This is why I want to hold on to the public image so much when it comes to David Archuleta. I want to know some private details but only so much. Because the private details could absolutely taint the way you receive the work.
I also think things are much more difficult for artists like David. He began with a “good boy” image, and certain fans’ insistence that we view him in terms of blessed goodness (almost to the point of angelic perfection) sets him up for an inevitable fall from grace since no one is perfect.
It’s actually better, I think, to start from a “bad boy” or “bad girl” image because once you improve, you are forever “redeemed.”
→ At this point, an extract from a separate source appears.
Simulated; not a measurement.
{"material": "amorphous Al₃₇Sn₃₆Zn₂₇ oxide", "family": "amorphous oxide semiconductors", "design": {"base": "Zn", "second": "Sn", "second_percent": 36, "third": "Al", "third_percent": 37, "fourth": null, "fourth_percent": 0}, "nominal_atomic_percent": {"Al": 14.54, "O": 60.71, "Sn": 14.15, "Zn": 10.61}, "method": "The learned potential PET-MAD-S 1.6 cooled 6 melts of about 99 atoms (starting temperature 3300 to 3700 K) at 72 to 81 K/ps, with its pressure corrected to DFT's, to 45% of their starting temperature, and then to 300 K in a few ps. r²SCAN+rVV10 then relaxed each glass's atoms and volume at 0 K. Springs kept the hot anions from pairing. So fast a quench leaves more disorder than a real glass has, and the composition may really crystallise or unmix. VASP then calculated the cells in r²SCAN+rVV10 at one k-point, without spin. A cell counts as relaxed if no force is over 0.15 eV/Å. A learned potential proposes how the ions follow a strain or a field, and directions in which it slides are pinned. That can leave one cell's modulus a fifth too high. The moduli are Voigt's averages, an upper bound. Neighbours are counted within 1.32 times the cation's usual distance to its three nearest anions, and their means are over the cations. The mean bond length averages each kind of bond's median. The formation energy is from the elements' crystals and molecules, whose runs had their own cutoff and k-meshes, with no correction. The electrons' responses are plain r²SCAN's. The spectrum is of independent electrons on a finer mesh, with the empty bands raised by HSE06's shift. Tauc's line is fitted where α is 30,000 to 200,000 per cm, and no gap is given where it ends well below the cells' lowest transitions. The index is at 633 nm, from ε∞ in a finite field, with that spectrum's dispersion.", "check_against_measurements": {"summary": "Against measurements on dense films and bulk glasses of oxides and oxynitrides, this method's mean error, and its root-mean-square error in a change, were: density 1% low and 5% (45 cases); Young's modulus 18% low and 21% (29 cases); index 1% high and 3% (34 cases); dielectric constant κ 3% low and 37% (76 cases); Tauc gap 13% low and 23% (31 cases, and 1 with no value). Over amorphous materials of all sorts, they were 1% high and 2% for 50 bond lengths, and 1% high and 13% for 53 coordination numbers. No formation energy or thermal conductivity was compared.", "properties": {"density": {"bar": "met", "least_change_taken_as_resolved": "12%"}, "Young's modulus": {"bar": "missed, with an error in a change of 21% (23% among films), against a bar of 11% and 64% for predicting no change", "least_change_taken_as_resolved": "26%"}, "refractive index": {"bar": "missed, with an error in a change of 4.1% among films, against a bar of 3.5% and 19% for predicting no change", "least_change_taken_as_resolved": "7%"}, "dielectric constant κ": {"bar": "missed, with an error in a change of 37% (45% among films), against a bar of 15% and 90% for predicting no change", "least_change_taken_as_resolved": "57%"}, "mean bond length": {"bar": "missed, with an error in a change of 2.7% among films, against a bar of 2% and 22% for predicting no change", "least_change_taken_as_resolved": "4%"}, "mean coordination number": {"bar": "missed, with an error in a change of 13% (15% among films), against a bar of 10% and 69% for predicting no change", "least_change_taken_as_resolved": "17%"}}}, "density_g_per_cm3": {"mean": 5.252, "standard_error": 0.043, "cells": 6}, "youngs_modulus_gpa": {"mean": 131.966, "standard_error": 5.385, "cells": 6}, "refractive_index": {"mean": 1.893, "standard_error": 0.004, "cells": 4}, "static_dielectric_constant": {"mean": 11.751, "standard_error": 0.345, "cells": 4}, "mean_coordination": {"mean": 4.983, "standard_error": 0.022, "cells": 6}, "mean_bond_length_angstrom": {"mean": 1.962, "standard_error": 0.004, "cells": 6}, "formation_energy_ev_per_atom": {"mean": -2.252, "standard_error": 0.007, "cells": 6}, "reuss_lower_bound_on_youngs_modulus_gpa": 122.252, "neighbours": {"Al": {"O": {"number": 4.581, "median_distance_angstrom": 1.811}}, "O": {"Al": {"number": 1.094, "median_distance_angstrom": 1.811}, "Sn": {"number": 1.367, "median_distance_angstrom": 2.063}, "Zn": {"number": 0.764, "median_distance_angstrom": 1.998}}, "Sn": {"O": {"number": 5.857, "median_distance_angstrom": 2.063}}, "Zn": {"O": {"number": 4.365, "median_distance_angstrom": 1.998}}}, "notes_on_the_results": {"remarks": ["HSE06's highest filled and lowest empty levels at Γ, which may be a defect's, lie 3.32, 2.87, 2.89, 3.32 eV apart in the cells. It puts the six levels on each side of the gap 1.22 eV further apart, on average, than r²SCAN does.", "No Tauc gap is given, since the fitted line ends below the cells' lowest transitions.", "The cells' own indices are 1.900, 1.896, 1.880, 1.895, and those cells' mean density is 5.199 g/cm³."]}, "run_times": ["melt and quench on the learned potential PET-MAD-S 1.6 (with VASP's single points, to correct its pressure), 6 runs (97 to 104 atoms): 2,392 to 3,412 s each on 16 vCPUs (AMD EPYC, Intel Xeon).", "r²SCAN+rVV10 relaxation in VASP, 6 runs (97 to 104 atoms): 571 to 1,361 s each on 16 vCPUs (AMD EPYC, Intel Xeon).", "r²SCAN response to a field in VASP, 4 runs (97 to 104 atoms): 1,137 to 2,482 s each on 16 vCPUs (AMD EPYC, Intel Xeon).", "r²SCAN+rVV10 force constants in VASP, 4 runs (97 to 104 atoms): 1,113 to 2,308 s each on 16 vCPUs (AMD EPYC, Intel Xeon).", "r²SCAN+rVV10 elastic constants in VASP, 6 runs (97 to 104 atoms): 1,361 to 3,163 s each on 16 vCPUs (AMD EPYC, Intel Xeon).", "HSE06 levels in VASP, 4 runs (97 to 104 atoms): 241 to 316 s each on 16 vCPUs (AMD EPYC, Intel Xeon).", "r²SCAN optical spectrum in VASP, 4 runs (97 to 104 atoms): 1,231 to 1,602 s each on 16 vCPUs (AMD EPYC, Intel Xeon)."]}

Granted, David is much more complex than that, for even as he started out on Idol with a “good” and “angelic” persona, behind-the-scenes rumors about controlling and “abusive” stage dads already tainted that public persona. Which is why I believe, as GG Doors once suggested, that David needs a Janet-Jacksonesque Control album to reassert himself as a grown man in control of his own sound and destiny.
How that is perceived, in the wake of a Mormon mission, is anyone’s guess. Even then, I imagine David already lost some fans over his religious choices and convictions. He has been very wise in the past to not bring his faith to the fore, but we shall see if he continues to follow this private/public split.
Control over his sound and especially over his image is key, especially when any extra private details could tip the scales on how one is perceived in public.